Understanding what each measures, and why optimizing for one tends to come at the expense of the other, is increasingly relevant for anyone involved in decisions about how AI gets deployed.

Latency is the time between a request being sent and a response being received. In a consumer AI application, it's the gap between pressing send and seeing the answer appear. Low latency means fast responses. High latency means waiting, which in user-facing applications erodes experience quickly. Research consistently shows that users abandon interactions that feel slow, and "slow" in the context of AI assistants is often measured in seconds rather than minutes.

Throughput is different. It measures how many requests a system can process in a given period of time, typically stated as requests per second or tokens per second. A system with high throughput can handle many simultaneous users without degrading. A system with low throughput becomes a bottleneck when demand increases, queuing requests and causing the latency experienced by each individual user to climb.

The tension between them emerges from how AI inference actually works. Language models generate output token by token, and each token generation requires a forward pass through the model. Running those forward passes in sequence for a single request, as fast as possible, minimizes latency for that request. But the hardware running the model, typically a GPU or specialized AI accelerator, has capacity that could be used to process multiple requests simultaneously through a technique called batching.

Batching groups multiple requests together and processes them in parallel, which dramatically improves throughput. The same hardware that might handle ten requests per second sequentially might handle fifty or more when batching is applied effectively. But batching introduces a tradeoff. A request that arrives when a batch is already being processed has to wait for the next batch. Individual response times increase. Throughput goes up; latency goes up with it.

The right balance depends entirely on the use case. A real-time customer-facing chat application has strict latency requirements. Users expect responses in under a second or two, and any batching strategy that compromises that will produce a poor experience regardless of how efficiently it uses the underlying hardware. An internal document processing pipeline that runs overnight has essentially no latency requirement. Processing a document in three seconds versus thirty seconds doesn't matter if the results will be ready by morning. In that context, aggressive batching to maximize throughput is exactly the right approach.

Several other factors shape where a system lands on the latency-throughput spectrum. Model size is a primary one. Larger models with more parameters produce higher quality outputs but require more compute per forward pass, which increases both latency and the cost of throughput. Quantization, a technique that reduces the numerical precision of model weights, can reduce compute requirements and improve both metrics at some cost to output quality. Caching, storing the computed representations of common inputs rather than recomputing them on every request, can dramatically reduce latency for repeated or similar queries.

Hardware choices matter too. Different accelerators have different characteristics in terms of memory bandwidth, compute density, and the efficiency with which they handle different batch sizes. Serving infrastructure, including load balancing, autoscaling, and the frameworks used to manage model serving, all affect how well a deployment handles variable demand without either wasting resources during quiet periods or degrading under peak load.
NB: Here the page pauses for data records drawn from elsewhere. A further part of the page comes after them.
Estimates, from a fitted model

For each compound: ML-estimated band gap E_g [eV]; ML-estimated bulk modulus [GPa]; ML-estimated Debye temperature θ_D [kelvin]; ML-estimated formation enthalpy [eV per atom]; ML-estimated atomic volume [Å^3]
InCd0.02P0.98: 1.4 69 300 -0.35 25
Rb4Sn(PbI4)3 (#62): 1.6 13.6 110 -1.01 44
Ag2Te0.5S0.5: 0.42 57 140 -0.12 21
Li2TeW0.95Mo0.05O6: 4.0 52 330 -1.98 12.3
GeB3: 2.0 141 800 -0.03 10.7
Rb2NbO2F3: 4.4 32.5 230 -3.01 18.0
AgGeInS4: 2.6 36.7 220 -0.54 23
Sr2V2Se2.82S0.18O13: 2.8 49.8 330 -2.04 14.4
Bi0.5Sb1.5Te2S: 0.33 42.3 180 -0.18 30
SmTlTe2: 0.9 31.2 150 -1.18 35
Ba3Er2P3.8Ta0.2S16: 3.0 32.7 240 -1.38 25
Cs2Sn0.98Ga0.02I5.99: 1.2 10.4 98 -1.06 44
Y4Ti(SO)4: 1.0 96 380 -3.03 17.4
Fe2BAs3O12: 3.1 67 430 -1.66 12.2
La4Ni(SbS5)2: 1.3 58 270 -1.59 23
Cs2Ag2GeS4: 3.0 21.5 170 -0.83 28
O0.2Ho0.8Ni0.92Sb: 0.31 106 290 -1.08 19.2
NbP0.06Fe0.94Sb: 0.49 157 380 -0.35 17.3
Ba3Se4: 1.8 35.7 180 -1.98 33
Ba2P2ZnO8 (#14): 6.1 66 360 -2.97 14.9
Sr(AuS)2: 2.4 44.0 150 -0.94 24
Mn4Tl4ZnSe14S: 1.2 34.1 170 -0.47 26
GeO0.94Te0.06: 2.2 41.0 310 -1.30 16.8
HoPtSb (F-43m): 0.16 125 260 -1.29 23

Learned estimates of DFT results for known or invented materials (not simulated directly)

| Crystal | Method | Remark | Unrelaxed work of adhesion [J/m^2] |
|---|---|---|---|
| TaW/a-ZrO2 | ML-r2SCAN | a learned potential made the glass | 3.6 |
| crystalline NbZrN2 on amorphous HfO2 with 7 O/nm² between them | ML-r2SCAN | a learned potential made the glass | 4.4 |
| Lu3Tc on amorphous ZrO2 with 2 O/nm² between them | ML-r2SCAN | a learned potential made the glass | 4.6 |
| crystalline Cr3W/a-Al2O3 | ML-r2SCAN | a learned potential made the glass | 2.8 |
| crystalline Hf3TaC4/a-HfO2 | ML-r2SCAN | a learned potential made the glass | 2.0 |
| crystalline RuTa/a-ZrO2, with 2 interfacial O atoms per nm² | ML-r2SCAN | a learned potential made the glass | 3.7 |
| HfMn/a-HfO2 | ML-r2SCAN | a learned potential made the glass | 3.6 |
| IrSn/a-ZrO2, with 2 interfacial O atoms per nm² | ML-r2SCAN | a learned potential made the glass | 1.8 |
| crystalline AlTa/a-ZrO2 | ML-r2SCAN | a learned potential made the glass | 3.1 |
| Ru3V on amorphous ZrO2 with 4.5 O/nm² between them | ML-r2SCAN | a learned potential made the glass | 2.8 |
| largely disordered Cd3Ca/a-Al2O3 | ML-r2SCAN | a learned potential made the glass | 1.9 |
| InZr on amorphous HfSiO4 | ML-r2SCAN | a learned potential made the glass | 0.8 |
| crystalline Ta3TiN4/a-Al2O3, with 4.5 interfacial O atoms per nm² | ML-r2SCAN | a learned potential made the glass | 4.0 |
| Be3Mg/a-SiO2 | ML-r2SCAN | a learned potential made the glass | 1.6 |
| crystalline MoVN2/a-HfO2 | ML-r2SCAN | a learned potential made the glass | 2.0 |
| Sn3W/a-ZrO2 | ML-r2SCAN | a learned potential made the glass | 0.5 |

Neural-network predictions for possibly hypothetical materials

ScB<sub>2</sub>/In<sub>2</sub>AsP (110) stack
functional: ML-r²SCAN with HSE06 band edges
remark: this method failed a lab check
Schottky barrier Φ<sub>n</sub>: -0.09 eV

MoIr3 on Ge(001)
functional: ML-r²SCAN with HSE06 band edges
remark: this method failed a lab check
Schottky barrier Φ<sub>n</sub>: 0.58 eV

Machine-learning estimates for materials that may not exist (not simulated directly)

At the ML-HSE06 with spin–orbit coupling level, the junction between In0.1875Ga0.8125As and In0.625Al0.3125Ga0.0625P, pseudomorphic on GaAs(001) (remark: this method failed a lab check) shows a conduction band discontinuity ΔEc (positive if higher in In0.625Al0.3125Ga0.0625P) of 0.5 eV.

Learned estimates of DFT results for known or invented materials (not simulated directly):

With ML-r2SCAN+rVV10, we obtain for a Bi₂O₃(101̄)/CdZnTe₂(112) [zincblende (110)] stack (remark: this method failed a lab check) a W_sep of 0.40 J/m^2.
InRhCuRu [Pmmm] was studied in ML-DFT (r2SCAN), where its stiffness coefficient c33 equals 251 GPa.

Output of a DFT surrogate for possibly hypothetical materials (not first-principles results).

compound & symmetry & theory & elastic tensor component C$_{13}$ [GPa] \\
\hline
ThSc$_6$Si$_6$Ge$_2$Pt$_6$ & P-62m, no. 189 & ML-r²SCAN & 99 \\
AgPt$_8$V$_2$ & P6$_3$/mmc, no. 194 & ML-r²SCAN & 164 \\
Cu$_2$MgF$_6$ & Pnnm, no. 58 & ML-r²SCAN & 45 \\
Ir3Sn2Sb & Cmcm & ML-r²SCAN & 129 \\
Ca3Ag2In & P4/mmm & ML-r²SCAN & 32 \\
Y2MnPd9 & P4/mmm & ML-r²SCAN & 123 \\
Mg4Mn3Ga15Co2Pt10 & C2/c & ML-r²SCAN & 94 \\
C8H8ClN3Te & P-1 & ML-r2SCAN+rVV10 & 8 \\
W3Te2S12 & P1 & ML-r²SCAN & 9 \\
C$_3$H$_6$FN$_3$O$_4$ & Cmc2$_1$, no. 36 & ML-r2SCAN+rVV10 & 14 \\
HoBeGe & P6$_3$/mmc, no. 194 & ML-r²SCAN & 48 \\
Y4Co4Al & C2/m & ML-r²SCAN & 60 \\
Sc$_5$Ni$_4$Ga & P4/mmm, no. 123 & ML-r²SCAN & 82 \\
Cs$_3$CdF$_5$ & I4/mcm, no. 140 & ML-r²SCAN & 18 \\
V$_2$MoP & Fdd2, no. 43 & ML-r²SCAN & 164 \\
ZrScMnGe$_2$Pb & I4mm, no. 107 & ML-r²SCAN & 50 \\
Y4Ni2ZnGe4 & C2/m & ML-r²SCAN & 46 \\
ordered Ba$_{0.5}$Ca$_{0.5}$Sb$_2$ & Pm, no. 6 & ML-r2SCAN+rVV10 & 21 \\
Zn$_3$Sn$_3$P$_4$ & P-4m2, no. 115 & ML-r2SCAN+rVV10 & 44 \\
NbPt$_2$La$_5$ & I4/mmm, no. 139 & ML-r²SCAN & 41 \\
Rb$_8$ZrSe$_6$O$_{24}$ & C2/m, no. 12 & ML-r²SCAN & 16 \\
TiNiRhIn & I-4m2 & ML-r²SCAN & 150 \\
Sc6NiSe2S3 & C2/m & ML-r²SCAN & 59 \\
Li2Ti5N6 & R-3m & ML-r²SCAN & 75 \\
Ba$_2$Ho$_{12}$TeS$_3$ & P-62m, no. 189 & ML-r2SCAN+rVV10 & 30 \\
Fe$_3$TiSb$_2$(PAs$_4$)$_6$ & P1, no. 1 & ML-r2SCAN+U & 23 \\
TiCo$_5$ & Cmmm, no. 65 & ML-r²SCAN & 161 \\
RbYb(BH$_4$)$_4$ & P31c, no. 159 & ML-r²SCAN & 6 \\
Sr$_4$Ag$_7$Pd$_7$ & R-3m, no. 166 & ML-r²SCAN & 60 \\
Ba$_2$Si$_3$Sn$_3$Rh$_2$ & I4mm, no. 107 & ML-r²SCAN & 50 \\
ScZrCu$_4$Cr$_2$ & Pca2$_1$, no. 29 & ML-r²SCAN & 74 \\
MgBe3S4 & I-42m & ML-r²SCAN & 61 \\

ML estimates for materials that may not exist (not calculations)

formula  symmetry  system  theory  remark  result
Pd(111) on a LaGaO$_{3}$(120) (orthorhombic perovskite structure) substrate  -  -  ML-r²SCAN+rVV10  this method failed a lab check  work of interfacial separation per unit area 1.38 J/m²
Ti4P3 on AlGaSb2(110)  -  -  ML-DFT-r2SCAN  -  γ$_{int}$ 1.13 J/m²
Ca$_{2}$GeTe$_{4}$  Pnma  native germanium interstitial, in the growth that favours it most  ML-r²SCAN+rVV10 with HSE06 band edges  further charges may be stable  ΔH$_{f}$ (E$_{F}$ = E$_{VBM}$ + E$_{g}$/2) 1.42 eV
PbHfO$_{3}$/AgNb$_{0.5}$Sb$_{0.5}$O$_{3}$ heterojunction (substrate: GdScO$_{3}$(001))  -  -  an ML model of a dielectric-dependent hybrid + spin-orbit coupling  this method failed a lab check  conduction band step from PbHfO$_{3}$ to AgNb$_{0.5}$Sb$_{0.5}$O$_{3}$ -0.48 eV
C$_{20}$H$_{22}$CdN$_{8}$O$_{6}$  P-1  -  ML-r²SCAN+rVV10  -  hole mass 11.6 m_e
IrGaFeO$_{6}$  P-31c  -  ML-DFT-HSE06  -  electronic part of the relative permittivity (ε$_{el}$) 9.9
WMnK$_{2}$N$_{4}$  Cm  -  ML-DFT-r2SCAN  -  B$_{0}$ 64 GPa
TaC(100)/ML SnSe$_{2}$  -  -  ML-r²SCAN+rVV10 with HSE06 band edges  this method failed a lab check  Φ$_{Bn}$ 0.02 eV
Gd2Ti6O13  C2/m  Gd migration by the vacancy mechanism, charge: 2, path: the easiest  ML-HSE06 on a learned potential's paths  -  diffusion barrier 2.68 eV
Hg0.5Mg0.5S0.5Te0.5/Al0.4375Ga0.5625As0.125Sb0.875 on InP0.5Sb0.5(110)  -  -  ML-HSE06 + spin-orbit coupling  this method failed a lab check  conduction band step from Hg$_{0.5}$Mg$_{0.5}$S$_{0.5}$Te$_{0.5}$ to Al$_{0.4375}$Ga$_{0.5625}$As$_{0.125}$Sb$_{0.875}$ 0.66 eV
PbHg$_{2}$GeP$_{4}$  I-4  -  ML-DFT-r2SCAN  -  shear modulus 31.5 GPa
TiN(100)/ML PdSe$_{2}$  -  -  ML-r²SCAN+rVV10  -  unrelaxed work of adhesion 1.42 J/m²
Zn2CaBaO2Se2  P3m1, trigonal  F_O defect  ML-DFT-HSE06  further charges may be stable  (+/0) thermodynamic transition level above the valence band edge 3.10 eV
AsSc2AlTe5  P21/m  -  ML-r²SCAN+rVV10  -  predicted band gap E$_{g}$ 0.32 eV
Mg7Al10  R-3m  -  ML-DFT-r2SCAN  -  predicted band gap E$_{g}$ 0.00 eV
Pt$_{3}$Au$_{2}$  Cmcm  (110) facet  ML-r²SCAN+rVV10  -  work function φ 5.52 eV
Zn/6H-SiC(000-1)  -  -  ML-r²SCAN with HSE06 band edges  this method failed a lab check  Φ$_{Bn}$ 2.47 eV
PdTm2BaO5  P4/mbm, tetragonal  -  ML-DFT-r2SCAN  -  B$_{0}$ 150 GPa
amorphous As–Te–Se (18 at.% As, 58 at.% Te and 24 at.% Se)  -  -  an ML model of a learned potential  -  mass density (ρ) 5.26 g/cm³
VTaO$_{5}$  P2$_{1}$/c  titanium incorporated on the tantalum sublattice  ML-DFT-HSE06  further charges may be stable  (0/-) thermodynamic transition level above the valence band edge 0.84 eV
Pt$_{2}$Bi$_{3}$Ag$_{3}$Sr$_{6}$  C2/m  (11-1) facet  ML-r²SCAN+rVV10  -  work function φ 3.02 eV
Sn$_{4}$Bi  I4$_{1}$/a  -  ML-DFT-r2SCAN  -  heat of formation 0.11 eV/atom
Rb6Gd4Rh3Cl21  Fm-3m  -  ML-DFT-r2SCAN  -  hole mass 6.9 m_e
ZrGa$_{2}$/AlGaSb$_{2}$(001)  -  -  ML-DFT-r2SCAN  -  γ$_{int}$ 0.89 J/m²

At the ML-r2SCAN+rVV10 with HSE06 band edges level, the Ag3PO4(110)/AgSbF6(100) interface shows a valence band offset (film relative to the substrate) of 1.70 eV.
According to ML-r2SCAN+rVV10 with HSE06 band edges, Rb3AuO (100) with a CuAl2 (110) overlayer (remark: this method failed a lab check) has an electron barrier of -0.02 eV.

Learned estimates of DFT results for real and hypothetical materials (not simulated directly)

[ML-DFT (r2SCAN)] SrMg3S2O10 (space group No. 14): effective mass of holes = 12.7 mₑ
[ML-r2SCAN+rVV10, without spin-orbit coupling, averaged at 300 K, over all directions] NaPrO2 (space group No. 14): average hole effective mass = 2.08 mₑ
[ML-r2SCAN+rVV10] C11H9N3O (space group No. 2): effective mass of holes = 7.2 mₑ
[ML-DFT (r2SCAN)] CaPt(AsO4)2 (space group C2/m): effective mass of holes = 2.85 mₑ
[ML-DFT (r2SCAN)] Na2TiSi6Se15 (space group No. 123): effective mass of holes = 2.30 mₑ
[ML-r2SCAN+rVV10] La5PdO8 (space group No. 82): effective mass of holes = 6.8 mₑ
[ML-r2SCAN+rVV10] La2AuAlTe5 (space group Cmc21): effective mass of holes = 0.58 mₑ
[ML-r2SCAN+U] PbMg7Ni16O32 (space group C2): effective mass of holes = 5.0 mₑ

Estimates, from a fitted model

For each compound: ML-estimated Debye temperature [kelvin]; ML-estimated average volume per atom [Å³]
NbCuN 434, 11.57
Ti0.98Ge0.02As1.4S0.5 435, 16.78
Mo4.5Os0.5As4 383, 16.25
CePbI2 (Fm-3m, no. 225) 125, 37.2
Ta0.06Cu1.16Te2 183, 25.6
Mg0.85Cd0.15Br2 184, 27.4
TaPt 302, 16.00
GaAs0.73P0.27 364, 21.9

ML estimates for known or invented materials:

Calculations on a MgWO$_4$(010)/LuVO$_4$(110) junction with ML-r²SCAN+rVV10 (remark: this method failed a lab check) yield a work of separation (WoS) of 0.98 J m⁻².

Output of a DFT surrogate for materials that may not exist

At the ML-r2SCAN level, the (110) surface of AsNTi$_{3}$ (space group Cmcm) shows a surface energy γ of 2.05 J/m2. At the ML-r2SCAN level, SrMgIr2F12 (space group P21/c) shows a predicted band-gap energy of 0.51 eV. According to an ML model of the study of a defect (r²SCAN, against HSE06's band edges), Te at the Sb position (Te$_\text{Sb}$) in La$_{3}$O$_{7}$Sb (space group Cmcm) (remark: further charges may be stable) has a mid-gap defect formation energy in the most favourable chemical-potential limit of -0.03 eV. At the ML-r²SCAN with HSE06 band edges level, C at the As position (C$_\text{As}$) in As$_{4}$Be$_{2}$SiSn (space group I-4) (remark: further charges may be stable) shows a transition level ε(0/-) measured from the VBM of 0.03 eV. According to ML-HSE06 + spin-orbit coupling, the In$_{0.5}$Ga$_{0.5}$P/In$_{0.5625}$Al$_{0.25}$Ga$_{0.1875}$As$_{0.0625}$P$_{0.9375}$ heterojunction grown on In$_{0.125}$Al$_{0.875}$P(110) (remark: this method failed a lab check) has a VBM of In$_{0.5}$Ga$_{0.5}$P relative to In$_{0.5625}$Al$_{0.25}$Ga$_{0.1875}$As$_{0.0625}$P$_{0.9375}$ of 0.04 eV. At the ML-HSE06 + spin-orbit coupling level, the germanium/Al$_{0.25}$Ga$_{0.75}$As$_{0.375}$P$_{0.625}$ heterojunction grown on GaAs(001) (remark: this method failed a lab check) shows a CBM of Al$_{0.25}$Ga$_{0.75}$As$_{0.375}$P$_{0.625}$ relative to Ge of 0.09 eV. At the ML-r²SCAN+U level, LiNiP3O9 (space group R3) shows an average electron effective mass of 33 m0. At the ML-r²SCAN+rVV10 level, thallium(0001) deposited on hafnium silicate (100) (remark: this method failed a lab check) shows a work of interfacial separation per unit area of 0.47 J/m2.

Crystal, Space group, Theory, net spin moment [μ_B/atom]
YMn2Zn20, Fd-3m, ML-r2SCAN, 0.001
Estimates, from a fitted model

# ML-estimated band gap [eV]; ML-estimated thermal conductivity λ [W/(m K)]; ML-estimated bulk modulus B [GPa]; ML-estimated Young's modulus [gigapascals]
Na6BeTe4 2.88, 1.13, 22.6, 27.9
Dy(InSe2)3 1.08, 0.70, 49.0, 54
SiC0.66N0.34 3.31, 72, 204, 391
CdSi0.95Ag2Ge0.05S4 2.70, 0.54, 61, 48.0
Cs2K2CuSb2Cl12 1.44, 0.432, 15.5, 18.8
CsTlCdTe3 1.08, 0.372, 15.7, 22.2
Ag2HgSiS4 2.20, 0.401, 58, 46.7
LiHoSe2 [R-3m, no. 166] 2.78, 2.30, 44.1, 68
Ga2SiPbS6 2.78, 0.91, 37.0, 52
BaGdAgSe3 2.10, 0.91, 47.7, 64
Nd0.9Pb0.1FeO3 2.03, 4.27, 174, 201
AgYSe2 [I-42d, no. 122] 1.85, 0.98, 54, 61
KAlTe2 2.66, 1.21, 20.0, 30.1
Hg0.9Mg0.1Br2 3.16, 0.418, 15.3, 16.5
LaCd2.9Zn0.1P3 [P63/mmc, no. 194] 0.78, 2.30, 60, 81
Tl3Fe2O4 1.66, 2.46, 43.7, 47.6
Zn0.4Cd1.6GaCuS4 2.20, 2.83, 73, 72
Bi1.97Ca0.03Se3 0.37, 1.08, 40.6, 48.6
Ba2TaGaO6 4.32, 4.15, 164, 226
Ca2Cd0.5Mn0.5TeO6 3.02, 2.11, 139, 153
HfTl4Ni2S6 0.83, 0.66, 36.7, 45.9
Sr3GeSe5 2.24, 0.86, 37.1, 50.0
CdSbO3 2.73, 2.53, 129, 133
Er2Se5O13 4.45, 1.56, 38.6, 55
In0.09Al0.91As 2.22, 18.9, 72, 100
Cs2Ti0.992Re0.008Cl6 2.26, 0.62, 12.1, 16.5
CaH4P2Co2O10 4.02, 2.39, 78, 102
InP0.45Sb0.55 0.50, 6.0, 57, 67
AgCuAsSe3 0.81, 0.52, 45.4, 42.5
CdAg2P2S5.94O0.06 2.53, 0.55, 32.7, 37.4
GdMg4Ga3O10 5.09, 4.07, 152, 185
Hg0.85Zn0.15Se 0.46, 0.78, 56, 42.5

ML-r2SCAN meta-GGA gives P₂N₃H in R3, no. 146 a ΔHf of -0.46 eV/atom. ML-r2SCAN with hybrid band edges gives amorphous La0.7Ba0.3O1.16N0.13 on SiGe (remark: a learned potential made the glass; this method failed a lab check) a conduction-band offset ΔEc (La₀.₇Ba₀.₃O₁.₁₆N₀.₁₃ relative to SiGe) of 1.26 eV. ML-r2SCAN+rVV10 gives the BaF₂ (111)/Pb (111) interface (remark: this method failed a lab check) a work of separation (WoS) of 0.29 J m-2. ML-r2SCAN+rVV10 predicts that AlInAs₂ (001) [zincblende (100)]/GaAs (110) (remark: this method failed a lab check) has a work of interfacial separation of 0.70 J m-2.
ML estimates for possibly hypothetical materials:

ML-r2SCAN, quasi-harmonic to first order gives CrAl5 in Cmmm a mean linear thermal expansion at 300 K by r2SCAN of 15.9 10⁻⁶/K.
ML-DFT-r2SCAN predicts that Ca2SiGeP4O16 in P-1 has a static dielectric constant of 8.7.
ML-DFT (LDA) predicts that MnV3Zn4Ir9 in Pm-3m has a formation energy of -0.33 eV per atom.
ML-r2SCAN and HSE06 gives Bi3BO6 in Cmc21 a static dielectric constant of 41.1.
Estimates from a network trained on simulations (not calculations):

HfMoN2 in P-1, (20-1) surface / ML-r²SCAN / surface energy γ 1.72 J/m2
Ti (0001)/AlF3 (10−10) stack / ML-r²SCAN+rVV10 (remark: this method failed a lab check) / work of interfacial separation per unit area 1.45 J/m2
Sr3Te2S in #139, neutral vacant S site, S-rich limit / ML-r²SCAN+rVV10 / ΔE_f 5.19 eV
Mo5Si3 in P63/mcm / ML-r²SCAN / G 116 GPa
amorphous Si56Ti30Ca9B5 oxide / ML-r²SCAN+rVV10 (remark: a learned potential made the glass) / density ρ 2.69 g/cc
Zr5Al4 in P63/mcm, neutral Al vacancy, Al-rich / ML-r²SCAN / ΔE_f 2.40 eV
1L-BiOI/VTe2 interface / ML-r²SCAN+rVV10 / W_ad (unrelaxed) 0.23 J/m2
AgSnGe3TeO12 in P1 / ML-HSE / optical permittivity ε_opt 3.82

Compound  Theory  Remark  E [GPa]
amorphous Fe17Co54B29  ML-r2SCAN  a learned potential made the glass; the modulus is about 15% above a fully relaxed glass's  199
Y–As–Se glass (56 at.% Y, 7 at.% As and 37 at.% Se)  ML-r²SCAN+rVV10  a learned potential made the glass  63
A fitted model's guesses for materials that may not exist

Within ML-r2SCAN meta-GGA, amorphous W50Co22B18P10 (remark: a learned potential made the glass; the modulus is about 15% above a fully relaxed glass's) is found to have a Young's modulus of 237 GPa.
amorphous B$_{23}$Si$_{10}$Hf$_{4.1}$O$_{62.8}$ was studied in ML-r²SCAN+rVV10 (remark: a learned potential made the glass), where its Young's modulus equals 41.9 GPa.
amorphous gallium-germanium-selenium (19 at.% Ga, 51 at.% Ge and 30 at.% Se) was studied in ML-r²SCAN+rVV10 (remark: a learned potential made the glass), where its Young's modulus equals 63 GPa.
amorphous iron-copper (63 at.% Fe and 37 at.% Cu) was studied in ML-r2SCAN meta-GGA (remark: a learned potential made the glass; the modulus is about 15% above a fully relaxed glass's), where its Young's modulus equals 124 GPa.
amorphous silicon-tellurium-selenium (9 at.% Si, 57 at.% Te and 34 at.% Se) was studied in ML-r²SCAN+rVV10 (remark: a learned potential made the glass), where its Young's modulus equals 16.6 GPa.
Within ML-r²SCAN+rVV10, amorphous arsenic-carbon-nitrogen-hydrogen (57 at.% As, 17 at.% C, 19 at.% N and 7 at.% H, 2.811 g/cm3) (remark: a learned potential made the glass) is found to have a Young's modulus of 129 GPa.
Within ML-r²SCAN+rVV10, amorphous indium-silver-tellurium (26 at.% In, 25 at.% Ag and 49 at.% Te) (remark: a learned potential made the glass) is found to have a Young's modulus of 33.9 GPa.
amorphous Zr$_{26.7}$La$_{8}$O$_{65.3}$ was studied in ML-r²SCAN+rVV10 (remark: a learned potential made the glass), where its Young's modulus equals 122 GPa.
Within ML-r2SCAN meta-GGA, amorphous tungsten-molybdenum-aluminum (38 at.% W, 33 at.% Mo and 29 at.% Al) (remark: a learned potential made the glass; the modulus is about 15% above a fully relaxed glass's) is found to have a Young's modulus of 189 GPa.
amorphous tantalum-silicon (66 at.% Ta and 34 at.% Si) was studied in ML-r2SCAN meta-GGA (remark: a learned potential made the glass; the modulus is about 15% above a fully relaxed glass's), where its Young's modulus equals 203 GPa.
Within ML-r²SCAN+rVV10, amorphous Si$_{16.4}$B$_{15.2}$Na$_{8.4}$O$_{59.9}$ (remark: a learned potential made the glass) is found to have a Young's modulus of 41.9 GPa.
amorphous Si$_{19.7}$Ba$_{11.8}$P$_{7.9}$O$_{39.3}$N$_{21.2}$ was studied in ML-r²SCAN+rVV10 (remark: a learned potential made the glass), where its Young's modulus equals 71 GPa.
amorphous tantalum-tellurium-selenium (51 at.% Ta, 12 at.% Te and 37 at.% Se) was studied in ML-r²SCAN+rVV10 (remark: a learned potential made the glass), where its Young's modulus equals 68 GPa.
Within ML-r²SCAN+rVV10, amorphous Si$_{22.5}$Ba$_{16.3}$O$_{61.2}$ (remark: a learned potential made the glass) is found to have a Young's modulus of 53 GPa.
amorphous cobalt-tungsten-boron (86 at.% Co, 5 at.% W and 9 at.% B) was studied in ML-r2SCAN meta-GGA (remark: a learned potential made the glass; the modulus is about 15% above a fully relaxed glass's), where its Young's modulus equals 167 GPa.
Within ML-r²SCAN+rVV10, amorphous Al$_{13.5}$Zr$_{11}$Hf$_{11}$O$_{64.4}$ (remark: a learned potential made the glass) is found to have a Young's modulus of 147 GPa.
Learned estimates of DFT results for materials that may not exist.

Calculations on Nb substituting for Ti (NbTi) in Mg6TiO8 in Fm-3m with ML-DD-RSH-CAM (remark: further charges may be stable) yield a (0/+) donor level above the valence band of 5.25 eV.
With ML-HSE06, we obtain for Ti substituting for Ga (TiGa) in CdGa4Sb4Se in R3m (remark: further charges may be stable) a (0/+) donor level above the valence band of 0.05 eV.
With ML-r2SCAN+rVV10 with HSE06 band edges, we obtain for Se substituting for As (SeAs) in ZnSnSbAs in Cc (remark: further charges may be stable) a (0/+) donor level above the valence band of 0.49 eV.
Calculations on interstitial As (As_i) in Ba3Ga2As4 in C2/c with ML-r2SCAN+rVV10 with HSE06 band edges (remark: further charges may be stable) yield a (0/+) donor level above the valence band of 0.29 eV.
With ML-r2SCAN with HSE06 band edges, we obtain for vanadium substituting for In in orthorhombic perovskite BiInO3 in Pna21 (remark: further charges may be stable) a (0/+) donor level above the valence band of 2.38 eV.
Calculations on a vacancy on the N sublattice (VN) in ordered Sr0.8Ca1.2SiCN4 in R-3 with ML-HSE06 (remark: further charges may be stable) yield a (0/+) donor level above the valence band of 3.30 eV.
Calculations on La on Ca's site in Ca3(PO4)2 in R-3m with ML-DD-RSH-CAM (remark: further charges may be stable) yield a (0/+) donor level above the valence band of 8.06 eV.
With ML-r2SCAN with HSE06 band edges, we obtain for vanadium substituting for Ir in IrCuS2 in Pnma (remark: further charges may be stable) a (0/+) donor level above the valence band of 0.30 eV.
With ML-HSE06, we obtain for Mg substituting for Ca (MgCa) in CaIn2O4 in Fd-3m (remark: further charges may be stable) a (0/+) donor level above the valence band of 0.41 eV.
With ML-DD-RSH-CAM, we obtain for Sb on Ge's site in GeS2 in P42/nmc (remark: further charges may be stable) a (0/+) donor level above the valence band of 1.58 eV.
Calculations on C substituting for O (CO) in K3Fe2O5 in R-3m with ML-HSE06 (remark: further charges may be stable) yield a (0/+) donor level above the valence band of 1.32 eV.
With ML-r2SCAN+rVV10 with HSE06 band edges, we obtain for Sn on In's site in AgIn2PSe2 in I-4m2 (remark: further charges may be stable) a (0/+) donor level above the valence band of 0.85 eV.
With ML-DD-RSH-CAM, we obtain for a vacancy on the S sublattice (VS) in AgMgAsS4 in I-4 (remark: further charges may be stable) a (0/+) donor level above the valence band of 1.00 eV.
Calculations on Au substituting for Br (AuBr) in ScOBr in Pmmn with ML-r2SCAN+rVV10 with HSE06 band edges (remark: further charges may be stable) yield a (0/+) donor level above the valence band of 1.78 eV.
Calculations on interstitial Cd in Cs2SrCdSb2 in Pmc21 with ML-DD-RSH-CAM (remark: further charges may be stable) yield a (0/+) donor level above the valence band of 0.83 eV.
Calculations on the H interstitial (H_i) in BeMo2O7 in P21 with ML-DD-RSH-CAM (remark: further charges may be stable) yield a (0/+) donor level above the valence band of 4.73 eV.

For non-technical stakeholders involved in AI deployment decisions, the latency-throughput tradeoff is a reason to be specific about requirements before choosing infrastructure. "We need it to be fast" and "we need it to handle a lot of users" are both reasonable requirements, but they can point in different directions, and the cost of optimizing for both simultaneously is higher than optimizing for either alone. Knowing which matters more for a given use case is the starting point for making sensible infrastructure decisions rather than expensive ones.